->
Suppose your training, dev and test sets all come from the same distribution. Then you should always try to get more training data, since that can only improve performance, right? ->
Even though having more data can’t hurt, unfortunately it doesn’t always help as much as you might hope. It could be a waste of time to work on getting more data. So, how do you decide when to add data, and when not to bother? ->
There are two major sources of error in machine learning: bias and variance. Understanding them will help you decide whether adding data, as well as other tactics to improve performance, are a good use of time. ->
Suppose you hope to build a cat recognizer that has 5% error.
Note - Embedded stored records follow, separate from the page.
{"formula": "Na₂AgCl₃", "sg": "No. 139", "case": "(100) surface, 7.8 Å thick film", "xc": "DFT (PBEsol)", "ionization energy [eV]": 5.09}
{"formula": "CdO", "sg": "P63/mmc", "case": "(10-10) surface, 10.0 Å film", "xc": "DFT (PBEsol)", "ionization energy [eV]": 5.23}
{"formula": "Al₂B₃P₄As", "sg": "No. 160", "case": "(112̄0) surface, 5.2 Å thick film", "xc": "HISS", "remark": "doubtful: the cells may differ in a second way, such as a distortion that only some of them made, so their differences needn't come from the stated change", "ionization energy [eV]": 5.62}
{"formula": "Hg₃ZnS₄", "sg": "No. 8", "case": "(010) surface, 8.1 Å thick film", "xc": "r2SCAN meta-GGA", "ionization energy [eV]": 5.94}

- NH2NH(ads) on Ru(0001) with an initial acetylacetonate coverage of 1.9 per nm², 1.59 nm² cell, acac: acetylacetonate: r2SCAN+rVV10//rev-vdW-DF2 (remark: the same calculation in rev-vdW-DF2 missed its lab check on clean surfaces; the clean surface's cell may differ in width) ΔE_ads relative to the clean surface (positive = weaker adsorption) 0.24 eV
- H2 adsorbed on Mo(321) precovered with 16.2 Si per nm², 1.11 nm² cell: rev-vdW-DF2 (remark: this method missed its lab check on clean surfaces; it may split as it lands; it binds differently on the clean surface) ΔE_ads relative to the clean surface (positive = weaker adsorption) 0.37 eV
- RhCp(CO)2 adsorbed on Rh(111) precovered with 10.2 O per nm², cell cross-section 1.57 nm^2: rev-vdW-DF2 (remark: this method missed its lab check on clean surfaces; it may split as it lands) ΔE_ads relative to the clean surface (positive = weaker adsorption) 0.89 eV
- CH2CH adsorbed on Ir(111) precovered with 7.8 CH per nm², 1.03 nm² cell: rev-vdW-DF2 (remark: this method missed its lab check on clean surfaces; an adsorbed state may be short-lived) ΔE_ads relative to the clean surface (positive = weaker adsorption) 0.42 eV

bare Rh(111), O atom (in C2CoNO3; bonded to N) of reacted Co(CO)3(NO) (split into C2CoNO3 (on Rh) and CO (on Rh)), coverage 1.01 per nm² by r2SCAN on r2SCAN+rVV10 geometries (remark: other products may be lower) → Bader atomic charge q(O) in the electronic ground state -0.46 e
sapphire (Al2O3), C_O-V_O complex, charge state 0 by DFT-r2SCAN → Bader charge on a single O atom at 2.9 Å from the defect centre -1.69 e, Bader charge on a single O atom at 3.0 Å from the defect centre -1.68 e, average Bader charge of 2 Al atoms 3.0 Å from the defect center 2.46 e, Bader charge on a single O atom at 3.3 Å from the defect centre -1.68 e, Bader charge on a single O atom at 3.4 Å from the defect centre -1.68 e, Bader charge on a single O atom at 3.5 Å from the defect centre -1.68 e
OH-terminated m-HfO2(-111) (terminal OH: 2.3 nm⁻², bridging OH: 2.3 nm⁻²), O atom (in C12H27HfO3; bonded to C and Hf, and to Hf of the surface; one of 2 alike) of the adsorbed product of the step O-H* + Hf(OtBu)4 → O-Hf(OtBu)3* + tBuOH, θ = 0.76 nm⁻² by r2SCAN on r2SCAN+rVV10 geometries (remark: the product may have lower forms) → Bader atomic charge q(O) in the electronic ground state -1.23 e, QTAIM charge of O in the presence of the core hole, including the hole's charge -0.73 e, adsorbate Bader electron gain in the core-hole state (overstates charge transfer) 0.19, full span of initial-state O 1s XPS shifts within the set of like atoms (highest − lowest) 0.16 eV
InGaZnO4 (P2/m), Mg on Zn's site next to interstitial O, Ga and Zn ordered in rows, charge -2 by DFT-r2SCAN → Bader charge on a single O atom at 1.1 Å from the defect centre -1.33 e, average Bader charge of 2 O atoms 2.0 Å from the defect center -1.35 e, Bader charge on a single O atom at 2.1 Å from the defect centre -1.36 e, Bader charge on a single Ga atom at 2.3 Å from the defect centre 1.91 e, Bader charge on a single Zn atom at 2.3 Å from the defect centre 1.32 e, Bader charge on a single Zn atom at 2.5 Å from the defect centre 1.34 e
α-cristobalite SiO2(101) surface with 4.9 single silanol groups per nm², O atom (in H3O3Si; bonded to H and O; accepting an H bond from O, donating an H bond to O) of the adsorbed product of the step O-SiH3* + O3 → O-SiH2(OOOH)* (earlier: SiH3(NiPr2) binds at O-H and loses NiPr2 as HNiPr2), θ = 0.61 nm⁻² by r2SCAN on r2SCAN+rVV10 geometries (remark: the product may have lower forms) → Bader atomic charge q(O) in the electronic ground state -0.61 e
HfZrO4 (Pc), S on O's site, polar orthorhombic phase, Hf and Zr in alternate (001) planes, charge 0, on the O site with 2 Hf at 2.04 to 2.14 Å and 1 Zr at 2.17 Å by DFT-r2SCAN → Bader charge on a single O atom at 4.3 Å from the defect centre -1.32 e
surface-hydroxylated m-ZrO2(-111) (4.5 OH_br/nm²), surface O atom (bonded to 3 Zr, and to Zr of the adsorbate; 0.9 Å below the adsorbate-free surface's top heavy atom) beside the adsorbed product of the step O-H* + Zr(NMe2)4 → O-Zr(NMe2)3* + HNMe2, θ = 0.75 nm⁻² by r2SCAN on r2SCAN+rVV10 geometries (remark: the product may have lower forms) → Bader atomic charge q(O) in the electronic ground state -1.37 e, QTAIM charge of O in the presence of the core hole, including the hole's charge -0.85 e
titanium silicide Ti5Si3 (P6_3/mcm), O_i defect, lowest-energy site, O coordinated by 6 Ti by DFT-r2SCAN → Bader charge on O -1.42 e, V_Bader(O) 10.6 Å^3
bixbyite In2O3 (Ia-3), interstitial O next to interstitial O, charge 0, atom: O with 1 O at 1.49 Å and 3 In at 2.13 to 2.22 Å, bonded to the defect's own O by DFT-r2SCAN → ground-state q_Bader(O) -0.74 e, shift in the QTAIM atomic charge of O from its value in the defect-free crystal 0.55 e
Si(110), with one H on each top Si atom, O atom (in C5H9O2; bonded to H and C; donating an H bond to O) of reacted acetylacetone (enol) (turned into C5H9O2 (with H from the slab, on Si)), coverage 0.80 per nm² by r2SCAN on r2SCAN+rVV10 geometries (remark: other products may be lower) → Bader atomic charge q(O) in the electronic ground state -1.21 e, QTAIM charge of O in the presence of the core hole, including the hole's charge -0.77 e, adsorbate Bader electron gain in the core-hole state (overstates charge transfer) 0.11
bare (110)-oriented tungsten surface, O atom (in CO; bonded to C, and to 2 W of the surface) of the adsorbed product of the step W(CO)6 → W(CO)5* + CO*, θ = 0.88 nm⁻² by r2SCAN on r2SCAN+rVV10 geometries (remark: the product may have lower forms) → Bader atomic charge q(O) in the electronic ground state -1.19 e, QTAIM charge of O in the presence of the core hole, including the hole's charge -0.78 e, adsorbate Bader electron gain in the core-hole state (overstates charge transfer) 0.89
TiN(111) covered by 2/3 ML O + 1/3 ML OH, both on the N sites that continue the bulk lattice, surface O atom (bonded to 3 Ti, and to Hf of the adsorbate; 0.1 Å above the adsorbate-free surface's top heavy atom) beside intact adsorbed Hf(OMe)4, θ = 1.08 nm⁻² by r2SCAN on r2SCAN+rVV10 geometries (remark: an idealized termination) → Bader atomic charge q(O) in the electronic ground state -1.35 e, QTAIM charge of O in the presence of the core hole, including the hole's charge -0.85 e
metal-insulator-metal stack (amorphous Al2O3, TiN(001) electrodes, O excess of 5.2 atoms/nm²), O atom (bonded to 2 Al at 1.73 to 1.75 Å with an angle of 145°; 4.1 Å into the amorphous Al2O3 from the electrode's outer plane) in a stack by DFT-r2SCAN (remark: one small model of the interface; the stack has a lower, rebuilt form) → net atomic charge of O from Bader analysis of the ground state -1.68 e, number of electrons gained by the core-ionized atom in bands within ~1 eV of E_F 0.00
zinc telluride ZnTe (F-43m), Te-site O at the (111) ISF, charge state 0 by DFT-r2SCAN → Q_Bader(O), site nearest the fault plane -1.25 e, d_NN(O), site closest to fault plane 1.946 Å, Bader charge on O in the bulk-like region far from the fault -1.25 e, nearest-neighbor distance of O far from the fault 1.948 Å, defect relaxation volume away from the fault, in the bulk-like region -27.2 Å^3
bare Ge(100) in the p(2×2) buckled-dimer reconstruction, O atom (bonded to C, and to Ge of the surface) of intact adsorbed HCOOH, θ = 0.78 nm⁻² by r2SCAN on r2SCAN+rVV10 geometries → Bader atomic charge q(O) in the electronic ground state -1.18 e
hexagonal La2O3, V_La defect, charge -3, atom: O with 3 La at 2.29 to 2.32 Å, 2.5 Å from the defect by DFT-r2SCAN → ground-state q_Bader(O) -1.33 e, shift in the QTAIM atomic charge of O from its value in the defect-free crystal 0.03 e
amorphous HfO2 between TaN(001) electrodes with 4.8 more O per nm², O atom (bonded to 3 Hf at 2.09 to 2.15 Å; 4.3 Å into the amorphous HfO2 from the electrode's outer plane) in a stack by DFT-r2SCAN (remark: one small model of the interface; the stack has a lower, rebuilt form) → net atomic charge of O from Bader analysis of the ground state -1.35 e, number of electrons gained by the core-ionized atom in bands within ~1 eV of E_F 0.00
gaseous hydrogen peroxide (H2O2), O atom (bonded to H and O; one of 2 alike), free gas-phase molecule by r2SCAN on r2SCAN+rVV10 geometries → Bader atomic charge q(O) in the electronic ground state -0.67 e, QTAIM charge of O in the presence of the core hole, including the hole's charge -0.34 e
bare Al(111), O atom (bonded to 3 Al of the surface; one of 2 alike) of reacted O2 (split into 2 × O (on Al)), coverage 0.91 per nm² by r2SCAN on r2SCAN+rVV10 geometries (remark: other products may be lower) → Bader atomic charge q(O) in the electronic ground state -1.76 e, QTAIM charge of O in the presence of the core hole, including the hole's charge -1.07 e, adsorbate Bader electron gain in the core-hole state (overstates charge transfer) 0.33
cubic Y2O3 (Ia-3), interstitial H next to interstitial O, charge +1 by DFT-r2SCAN → Bader charge on a single O atom at 4.0 Å from the defect centre -1.47 e, Bader charge on a single O atom at 4.2 Å from the defect centre -1.45 e, Bader charge on a single O atom at 4.3 Å from the defect centre -1.45 e, Bader charge on a single O atom at 4.5 Å from the defect centre -1.46 e, average Bader charge of 2 O atoms 4.6 Å from the defect center -1.46 e
clean Si-Co-Si trilayer-terminated CoSi2(111), O atom (in C4H10AlO; bonded to C and Al, and to Si of the surface) of reacted AlMe2(OiPr) (split into C4H10AlO (on Co and Si) and CH3 (on Si)), θ = 0.91 nm⁻² by r2SCAN on r2SCAN+rVV10 geometries (remark: other products may be lower) → Bader atomic charge q(O) in the electronic ground state -1.47 e, QTAIM charge of O in the presence of the core hole, including the hole's charge -0.90 e, adsorbate Bader electron gain in the core-hole state (overstates charge transfer) 0.45
Mo(110), with half a layer of O in threefold hollows (2×1), O atom (bonded to C and Hf; one of 2 alike) of intact adsorbed Hf(OMe)4, coverage 0.89 per nm² by r2SCAN on r2SCAN+rVV10 geometries (remark: the hole is probably overscreened in this small cell) → QTAIM charge of O in the presence of the core hole, including the hole's charge -0.70 e, adsorbate Bader electron gain in the core-hole state (overstates charge transfer) 0.36
metal-insulator-metal stack (amorphous Al2O3, Mo(110) electrodes, O excess of 6.2 atoms/nm²), O atom (bonded to 2 Al at 1.70 to 1.85 Å and 1 Mg at 1.98 Å; bonded to the added Mg; 3.3 Å into the amorphous Al2O3 from the electrode's outer plane) at Mg on Al's site (2.5 Å into the amorphous Al2O3 from the electrode's outer plane) in a stack by DFT-r2SCAN (remark: one small model of the interface; the stack has a lower, rebuilt form) → net atomic charge of O from Bader analysis of the ground state -1.70 e, number of electrons gained by the core-ionized atom in bands within ~1 eV of E_F 0.00
TiN(001)/m-HfO2(010)/TiN(001) stack with 3.7 extra O atoms per nm², O atom (bonded to 1 Ti at 1.81 Å and 1 Hf at 1.97 Å with an angle of 122°; 2.5 Å from the defect's centre; 1.9 Å into the monoclinic HfO2(010) from the electrode's outer plane) at interstitial F (2.6 Å into the monoclinic HfO2(010) from the electrode's outer plane) in a stack by DFT-r2SCAN (remark: one small model of the interface; includes a wider rearrangement of the stack) → net atomic charge of O from Bader analysis of the ground state -1.20 e, number of electrons gained by the core-ionized atom in bands within ~1 eV of E_F 0.00
OH/H2O-terminated GaN(0001) (3:1, one adsorbate on each top Ga atom), surface O atom (bonded to Ga, and to Mo of the adsorbate; 0.1 Å below the adsorbate-free surface's top heavy atom) beside the adsorbed product of the step O-H* + MoO2Cl2 → O-MoO2Cl* + HCl, θ = 0.95 nm⁻² by r2SCAN on r2SCAN+rVV10 geometries (remark: the slab has an unscreened polarization field; the surface is metastable, as it has a lower form; the product may have lower forms) → Bader atomic charge q(O) in the electronic ground state -1.15 e, QTAIM charge of O in the presence of the core hole, including the hole's charge -0.72 e
tetragonal rutile SnO2, S_O defect, charge state 0 by DFT-r2SCAN → average Bader charge of 2 O atoms 4.3 Å from the defect center -1.28 e, average Bader charge of 2 O atoms 5.2 Å from the defect center -1.29 e
bare (0001)-oriented ruthenium surface, O atom (in C9H9O3Ru; bonded to C; one of 3 alike) of the adsorbed product of the step Ru(dmbd)(CO)3 → C9H9O3Ru* + H* (Ru(dmbd)(CO)3 dissociates at a C-H bond of one of the diene's methyls; dmbd = 2,3-dimethylbutadiene), θ = 0.99 nm⁻² by r2SCAN on r2SCAN+rVV10 geometries (remark: the product may have lower forms; a charge-transfer final state, so the main line may lie higher) → QTAIM charge of O in the presence of the core hole, including the hole's charge -0.73 e, adsorbate Bader electron gain in the core-hole state (overstates charge transfer) 0.85
wurtzite ZnO (P63mc), Os on Zn's site, charge +2, atom: O with 1 Os at 1.91 Å and 3 Zn at 2.06 to 2.11 Å, 1.9 Å from the defect by DFT-r2SCAN → ground-state q_Bader(O) -1.12 e, shift in the QTAIM atomic charge of O from its value in the defect-free crystal 0.15 e
TiO2(001) (anatase, hydroxylated, terminal OH at 4.7 nm⁻²), O atom (bonded to H and C, and to Ti of the surface) of intact adsorbed iPrOH, θ = 0.78 nm⁻² by r2SCAN on r2SCAN+rVV10 geometries (remark: the real surface's full reconstruction is left out) → Bader atomic charge q(O) in the electronic ground state -1.19 e, QTAIM charge of O in the presence of the core hole, including the hole's charge -0.76 e, adsorbate Bader electron gain in the core-hole state (overstates charge transfer) 0.16
clean NiAl(110), O atom (bonded to Mo, and to Al of the surface; one of 2 alike) of intact adsorbed MoO2Cl2, θ = 1.08 nm⁻² by r2SCAN on r2SCAN+rVV10 geometries → Bader atomic charge q(O) in the electronic ground state -1.18 e, QTAIM charge of O in the presence of the core hole, including the hole's charge -0.79 e, adsorbate Bader electron gain in the core-hole state (overstates charge transfer) 0.77
Ir(111), with a quarter layer of O in fcc hollows (2×2), surface O atom (bonded to Ir, and to Si of the adsorbate; 0.8 Å above the adsorbate-free surface's top heavy atom) beside reacted trisilylamine (split into H4NSi3 (on Ir and O) and 5 × H (on Ir)), coverage 0.98 per nm² by r2SCAN on r2SCAN+rVV10 geometries (remark: other products may be lower) → Bader atomic charge q(O) in the electronic ground state -1.30 e, QTAIM charge of O in the presence of the core hole, including the hole's charge -0.84 e
magnesium oxide MgO (Fm-3m), Cl_O defect, charge +1, atom: O with 6 Mg at 1.94 to 2.13 Å, 4.3 Å from the defect by DFT-r2SCAN → ground-state q_Bader(O) -1.66 e, shift in the QTAIM atomic charge of O from its value in the defect-free crystal 0.01 e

Right now, your training set has an error rate of 15%, and your dev set has an error rate of 16%. In this case, adding training data probably won’t help much. You should focus on other changes. Indeed, adding more examples to your training set only makes it harder for your algorithm to do well on the training set. (We explain why in a later chapter.) ->
If your error rate on the training set is 15% (or 85% accuracy), but your target is 5% error (95% accuracy), then the first problem to solve is to improve your algorithm’s performance on your training set. Your dev/test set performance is usually worse than your training set performance. So if you are getting 85% accuracy on the examples your algorithm has seen, there’s no way you’re getting 95% accuracy on examples your algorithm hasn’t even seen. ->
Suppose as above that your algorithm has 16% error (84% accuracy) on the dev set. We break the 16% error into two components: ->
-
First, the algorithm’s error rate on the training set. In this example, it is 15%. We think of this informally as the algorithm’s bias. ->
-
Second, how much worse the algorithm does on the dev (or test) set than the training set. In this example, it does 1% worse on the dev set than the training set. We think of this informally as the algorithm’s variance [6] ->
Some changes to a learning algorithm can address the first component of error—bias—and improve its performance on the training set. Some changes address the second component—variance—and help it generalize better from the training set to the dev/test sets [7]. To select the most promising changes, it is incredibly useful to understand which of these two components of error is more pressing to address. ->
Developing good intuition about Bias and Variance will help you choose effective changes for your algorithm. ->
[6] The field of statistics has more formal definitions of bias and variance that we won’t worry about. Roughly, the bias is the error rate of your algorithm on your training set when you have a very large training set. The variance is how much worse you do on the test set compared to the training set in this setting. When your error metric is mean squared error, you can write down formulas specifying these two quantities, and prove that Total Error = Bias + Variance. But for our purposes of deciding how to make progress on an ML problem, the more informal definition of bias and variance given here will suffice.
[7] There are also some methods that can simultaneously reduce bias and variance, by making major changes to the system architecture. But these tend to be harder to identify and implement.